Published At August 23, 2019
Reviewed AtDecember 15, 2023

Introduction:

Self-confidence, also known as self-esteem, has an essential role in the overall personality of an individual. It is the value or merit that the person sets for themself. It simply means how capable the individual feels one is. The perception of one’s self-esteem depends on various factors, like one’s abilities, relationships, and how the person is recognized by the people around them. Positive self-confidence is imperative for healthy and successful living, so it is important to inculcate an optimal level of confidence in the child from the beginning. Certain children, especially those suffering from learning disabilities, attention issues, or developmental delays, usually have a high chance of having low esteem. Such children need special and more help and care to build healthy self-confidence.

What Are the Tips to Build a Child’s Self-Esteem?

  1. Take a step back.

  2. Overindulging in child praise is counterproductive.

  3. Permit the kids to take reasonable chances.

  4. Give children the freedom to choose what they want.

  5. Allow them to assist with household chores.

  6. Motivate them to (completely) pursue their interests.

  7. Express unconditional affection for others.

  8. Ensure that the objectives the child has set for themself are realistic and within their capabilities.

  9. Give deserved recognition.

How to Build Confidence in Kids?

The following methods can be used for building confidence in kids:

  • Encourage the Child: Encouraging children when they try something new is very important to build their self-esteem and also improve their self-confidence. Do not keep praising them every time, but encourage their effort to do a particular task. Overpraising them might make them feel over-pressurized to reach a specific outcome.

  • Let the Child Help With Household Chores: Children can be given small tasks; for example, teaching them how to fold clothes and making them clean the house by keeping their toys back in place. Parents can buy them a plastic knife and teach them basic chopping, like peeling cucumbers and chopping them to make a salad.
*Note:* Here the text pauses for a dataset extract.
# The search for the structures of Ba12Mg7Be2As6Cl24

The nominal charges in Ba12Mg7Be2As6Cl24 are Ba +2, Mg +2, Be +2, As -3 and Cl -1. A search relaxed 40304 starts, in cells of up to 51 atoms, and found 5076 distinct states, numbered from the lowest. These energies come from a learned interatomic potential, not from DFT, and are for static structures at zero pressure. They are in meV per atom above the lowest state. A structure is given by its space group, its conventional cell in Å and degrees, and one atom of each site, with its Wyckoff position and fractional coordinates. Wave vectors and meshes refer to the primitive cell that was calculated, which isn't always the one printed. An atom's neighbours are those within 1.2 times the distance of its nearest, with each distance scaled by the two atoms' covalent radii, and any within the sum of those radii.

## The course of the search

Of the states, 2 lie within 5 meV/atom of the lowest, 9 within 10, 243 within 25, 1371 within 50 and 3583 within 100. After the first search, 3 more lineages each began from starts of their own, and then all were merged. Before the merger the first search ended at +13.0 meV/atom, and the others at +37.6, +45.6 and +6.9. No start reached the lowest state directly: it came from changing or reordering another, so a lower state may well exist. Within 50 meV/atom of it, starts reached 1367 states, 1024 of them only once and 90 twice. By the Chao1 estimate about 5756 more in that range were missed.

  • Do Not Criticize Children: This might not fill negative thoughts in the child's mind, and they might not feel useless or worthless. Further, this will help them become more confident and disciplined.

  • Help the Child Find Their Interests: If the child loves singing, parents can enroll the child in a singing class, or if the kid loves to play football or basketball, encourage them to spare some time for these activities. When the child knows about a particular skill or interest and advances in it, they might feel even more confident and enjoy building their interest as a hobby.

  • Make the Kid Participate in Elocution Competitions or Make Him Talk in Front of a Crowd: All children have a fear of facing and interacting with a large crowd. Parents can help the child overcome this fear by encouraging the kid to take part in elocution competitions or school assemblies, making them familiar with such situations.

  • Praise the Child’s Efforts: Praising the child verbally helps him to recognize their efforts, and try to maintain them or perform better. But this comes with some warnings and limitations. Ensure to praise the child when they are seen trying hard and putting in an effort in something new. Instead of praising them over something they are already good at.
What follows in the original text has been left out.